What you will do:
Transcribe word for word the lines below from the line with "HgP2 (0001) surface" through the line with "Al3N4Sc (11-1) surface", ends included.

Records for processing:
_____
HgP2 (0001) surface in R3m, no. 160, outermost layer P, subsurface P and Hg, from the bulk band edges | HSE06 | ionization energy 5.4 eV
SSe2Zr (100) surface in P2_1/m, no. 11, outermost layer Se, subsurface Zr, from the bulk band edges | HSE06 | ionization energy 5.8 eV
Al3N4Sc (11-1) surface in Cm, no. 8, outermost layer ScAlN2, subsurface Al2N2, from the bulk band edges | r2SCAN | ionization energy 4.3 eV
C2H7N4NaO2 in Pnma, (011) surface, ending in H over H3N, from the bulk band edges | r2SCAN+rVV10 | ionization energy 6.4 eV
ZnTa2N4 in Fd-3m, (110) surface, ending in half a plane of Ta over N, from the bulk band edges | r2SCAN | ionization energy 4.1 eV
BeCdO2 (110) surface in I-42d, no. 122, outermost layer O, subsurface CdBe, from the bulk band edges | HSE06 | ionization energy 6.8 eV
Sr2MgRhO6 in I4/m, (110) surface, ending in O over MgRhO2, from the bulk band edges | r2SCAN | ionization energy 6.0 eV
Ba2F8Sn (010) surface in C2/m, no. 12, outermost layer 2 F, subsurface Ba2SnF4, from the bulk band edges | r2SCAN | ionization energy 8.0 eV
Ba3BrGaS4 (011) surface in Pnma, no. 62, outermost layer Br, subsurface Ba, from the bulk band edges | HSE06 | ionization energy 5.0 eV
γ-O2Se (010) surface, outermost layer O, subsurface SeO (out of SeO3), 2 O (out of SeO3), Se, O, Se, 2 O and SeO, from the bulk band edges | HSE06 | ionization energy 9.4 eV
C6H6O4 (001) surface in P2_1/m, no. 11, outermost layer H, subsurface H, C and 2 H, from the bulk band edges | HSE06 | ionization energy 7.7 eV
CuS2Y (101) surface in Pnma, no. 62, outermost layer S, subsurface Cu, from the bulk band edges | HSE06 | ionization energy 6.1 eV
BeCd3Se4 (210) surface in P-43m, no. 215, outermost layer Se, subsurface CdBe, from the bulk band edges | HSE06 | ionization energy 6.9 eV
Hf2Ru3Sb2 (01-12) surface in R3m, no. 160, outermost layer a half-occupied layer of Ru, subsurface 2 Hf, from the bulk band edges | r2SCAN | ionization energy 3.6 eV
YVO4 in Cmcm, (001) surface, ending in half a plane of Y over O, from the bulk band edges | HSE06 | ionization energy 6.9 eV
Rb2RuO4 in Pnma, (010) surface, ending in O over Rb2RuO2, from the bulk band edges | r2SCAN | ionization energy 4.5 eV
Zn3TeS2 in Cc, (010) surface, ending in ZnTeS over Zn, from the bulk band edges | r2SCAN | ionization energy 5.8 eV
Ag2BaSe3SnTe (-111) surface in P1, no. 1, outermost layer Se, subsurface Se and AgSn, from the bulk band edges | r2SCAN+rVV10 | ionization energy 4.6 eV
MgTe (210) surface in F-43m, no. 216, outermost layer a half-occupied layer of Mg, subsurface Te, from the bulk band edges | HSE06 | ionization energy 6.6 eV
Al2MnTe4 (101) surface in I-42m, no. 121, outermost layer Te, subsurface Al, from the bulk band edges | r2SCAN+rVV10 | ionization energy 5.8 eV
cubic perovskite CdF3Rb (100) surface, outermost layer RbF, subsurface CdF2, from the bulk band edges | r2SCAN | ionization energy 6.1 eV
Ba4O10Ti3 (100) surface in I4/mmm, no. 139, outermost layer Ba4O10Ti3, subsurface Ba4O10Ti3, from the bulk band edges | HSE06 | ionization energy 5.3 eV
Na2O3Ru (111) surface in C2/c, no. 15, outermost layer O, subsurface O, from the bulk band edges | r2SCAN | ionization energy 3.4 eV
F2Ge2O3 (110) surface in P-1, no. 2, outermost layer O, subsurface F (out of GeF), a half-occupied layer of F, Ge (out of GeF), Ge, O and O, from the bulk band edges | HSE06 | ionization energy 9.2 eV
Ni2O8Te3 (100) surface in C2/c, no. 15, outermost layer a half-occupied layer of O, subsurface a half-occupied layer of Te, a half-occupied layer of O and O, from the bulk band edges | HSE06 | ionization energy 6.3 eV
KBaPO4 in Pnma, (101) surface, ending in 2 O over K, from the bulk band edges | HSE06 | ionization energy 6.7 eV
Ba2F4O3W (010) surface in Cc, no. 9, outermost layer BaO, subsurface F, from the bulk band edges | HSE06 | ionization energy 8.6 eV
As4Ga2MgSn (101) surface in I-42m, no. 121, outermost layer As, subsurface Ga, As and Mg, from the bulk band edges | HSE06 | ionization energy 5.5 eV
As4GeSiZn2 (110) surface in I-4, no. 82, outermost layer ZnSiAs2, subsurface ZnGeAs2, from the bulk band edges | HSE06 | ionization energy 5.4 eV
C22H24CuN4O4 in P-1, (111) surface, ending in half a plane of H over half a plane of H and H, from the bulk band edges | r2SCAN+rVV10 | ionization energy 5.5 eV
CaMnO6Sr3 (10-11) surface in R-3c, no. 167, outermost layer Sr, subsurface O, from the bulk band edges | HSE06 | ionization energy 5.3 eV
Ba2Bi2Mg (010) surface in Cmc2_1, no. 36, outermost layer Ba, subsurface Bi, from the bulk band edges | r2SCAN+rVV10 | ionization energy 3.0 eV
_____
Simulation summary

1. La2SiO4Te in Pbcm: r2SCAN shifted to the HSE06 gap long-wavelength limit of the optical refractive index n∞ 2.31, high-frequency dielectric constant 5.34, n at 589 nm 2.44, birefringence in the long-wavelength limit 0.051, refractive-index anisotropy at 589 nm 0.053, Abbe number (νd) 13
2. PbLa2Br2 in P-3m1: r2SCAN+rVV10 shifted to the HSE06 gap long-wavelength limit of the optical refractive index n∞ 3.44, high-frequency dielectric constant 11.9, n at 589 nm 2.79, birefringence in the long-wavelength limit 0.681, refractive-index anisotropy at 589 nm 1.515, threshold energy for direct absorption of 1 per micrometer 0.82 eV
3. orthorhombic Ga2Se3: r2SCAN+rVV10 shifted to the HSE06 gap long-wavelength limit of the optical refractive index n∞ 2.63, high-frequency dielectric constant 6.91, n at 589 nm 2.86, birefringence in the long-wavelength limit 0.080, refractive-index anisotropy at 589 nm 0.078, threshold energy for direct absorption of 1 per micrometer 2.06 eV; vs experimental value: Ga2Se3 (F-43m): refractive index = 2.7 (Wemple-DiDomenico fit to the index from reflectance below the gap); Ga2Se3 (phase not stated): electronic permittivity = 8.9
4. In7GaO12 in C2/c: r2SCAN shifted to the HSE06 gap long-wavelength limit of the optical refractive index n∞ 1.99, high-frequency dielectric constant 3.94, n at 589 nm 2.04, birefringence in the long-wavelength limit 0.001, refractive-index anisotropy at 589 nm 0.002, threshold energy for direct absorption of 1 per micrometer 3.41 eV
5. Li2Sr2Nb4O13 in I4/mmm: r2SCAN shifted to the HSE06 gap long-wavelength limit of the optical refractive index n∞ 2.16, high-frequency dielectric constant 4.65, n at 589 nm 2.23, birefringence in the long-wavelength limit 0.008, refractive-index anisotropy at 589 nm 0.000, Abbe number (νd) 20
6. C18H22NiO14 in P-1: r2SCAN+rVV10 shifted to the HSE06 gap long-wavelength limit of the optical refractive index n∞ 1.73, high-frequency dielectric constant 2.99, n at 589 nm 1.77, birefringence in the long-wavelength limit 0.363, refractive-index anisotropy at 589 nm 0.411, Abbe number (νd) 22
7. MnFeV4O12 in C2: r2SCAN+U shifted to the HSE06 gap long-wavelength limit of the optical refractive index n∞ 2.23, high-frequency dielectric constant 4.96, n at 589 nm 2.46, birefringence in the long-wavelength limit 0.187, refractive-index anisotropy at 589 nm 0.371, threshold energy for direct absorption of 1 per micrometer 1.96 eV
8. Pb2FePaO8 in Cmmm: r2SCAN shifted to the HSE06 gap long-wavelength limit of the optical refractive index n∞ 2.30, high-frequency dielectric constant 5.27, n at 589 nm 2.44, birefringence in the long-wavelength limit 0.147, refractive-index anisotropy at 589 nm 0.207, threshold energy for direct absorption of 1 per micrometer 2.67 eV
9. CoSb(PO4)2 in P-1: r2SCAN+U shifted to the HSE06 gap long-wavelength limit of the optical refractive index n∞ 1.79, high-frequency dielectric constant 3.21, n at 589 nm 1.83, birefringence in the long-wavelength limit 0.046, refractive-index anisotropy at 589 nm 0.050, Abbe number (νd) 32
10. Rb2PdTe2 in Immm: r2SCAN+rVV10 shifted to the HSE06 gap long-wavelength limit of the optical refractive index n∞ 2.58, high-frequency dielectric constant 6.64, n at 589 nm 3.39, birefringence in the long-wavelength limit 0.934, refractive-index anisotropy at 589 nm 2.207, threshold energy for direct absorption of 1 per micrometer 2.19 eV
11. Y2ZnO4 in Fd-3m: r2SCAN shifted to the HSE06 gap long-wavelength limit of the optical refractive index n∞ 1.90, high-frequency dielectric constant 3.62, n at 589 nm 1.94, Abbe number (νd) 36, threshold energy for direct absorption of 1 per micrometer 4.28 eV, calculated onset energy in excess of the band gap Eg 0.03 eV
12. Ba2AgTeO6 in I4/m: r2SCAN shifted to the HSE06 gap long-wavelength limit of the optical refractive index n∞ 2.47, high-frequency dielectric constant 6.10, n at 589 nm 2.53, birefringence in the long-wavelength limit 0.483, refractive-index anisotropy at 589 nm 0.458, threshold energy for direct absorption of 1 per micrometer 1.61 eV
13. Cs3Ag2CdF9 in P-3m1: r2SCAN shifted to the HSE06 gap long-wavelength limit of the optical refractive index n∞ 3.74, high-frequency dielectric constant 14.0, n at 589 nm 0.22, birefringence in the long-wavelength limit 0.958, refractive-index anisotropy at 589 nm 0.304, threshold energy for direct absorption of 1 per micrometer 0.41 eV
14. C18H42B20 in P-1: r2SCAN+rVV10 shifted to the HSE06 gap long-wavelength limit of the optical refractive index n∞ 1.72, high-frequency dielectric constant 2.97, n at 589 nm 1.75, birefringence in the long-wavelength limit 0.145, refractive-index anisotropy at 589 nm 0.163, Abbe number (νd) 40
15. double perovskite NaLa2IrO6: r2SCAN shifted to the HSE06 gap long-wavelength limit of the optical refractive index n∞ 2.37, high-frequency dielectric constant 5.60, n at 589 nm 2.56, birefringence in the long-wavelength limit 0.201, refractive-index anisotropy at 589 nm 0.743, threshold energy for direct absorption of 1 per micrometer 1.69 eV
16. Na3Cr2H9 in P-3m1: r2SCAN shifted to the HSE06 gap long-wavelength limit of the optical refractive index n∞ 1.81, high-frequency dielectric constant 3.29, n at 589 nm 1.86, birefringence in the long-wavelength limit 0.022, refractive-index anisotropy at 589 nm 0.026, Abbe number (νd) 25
_____
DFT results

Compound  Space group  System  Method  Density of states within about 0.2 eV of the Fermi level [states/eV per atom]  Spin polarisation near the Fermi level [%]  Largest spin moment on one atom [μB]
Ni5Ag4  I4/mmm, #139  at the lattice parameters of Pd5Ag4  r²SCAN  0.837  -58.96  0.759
_____
Response to the task:
HgP2 (0001) surface in R3m, no. 160, outermost layer P, subsurface P and Hg, from the bulk band edges | HSE06 | ionization energy 5.4 eV
SSe2Zr (100) surface in P2_1/m, no. 11, outermost layer Se, subsurface Zr, from the bulk band edges | HSE06 | ionization energy 5.8 eV
Al3N4Sc (11-1) surface in Cm, no. 8, outermost layer ScAlN2, subsurface Al2N2, from the bulk band edges | r2SCAN | ionization energy 4.3 eV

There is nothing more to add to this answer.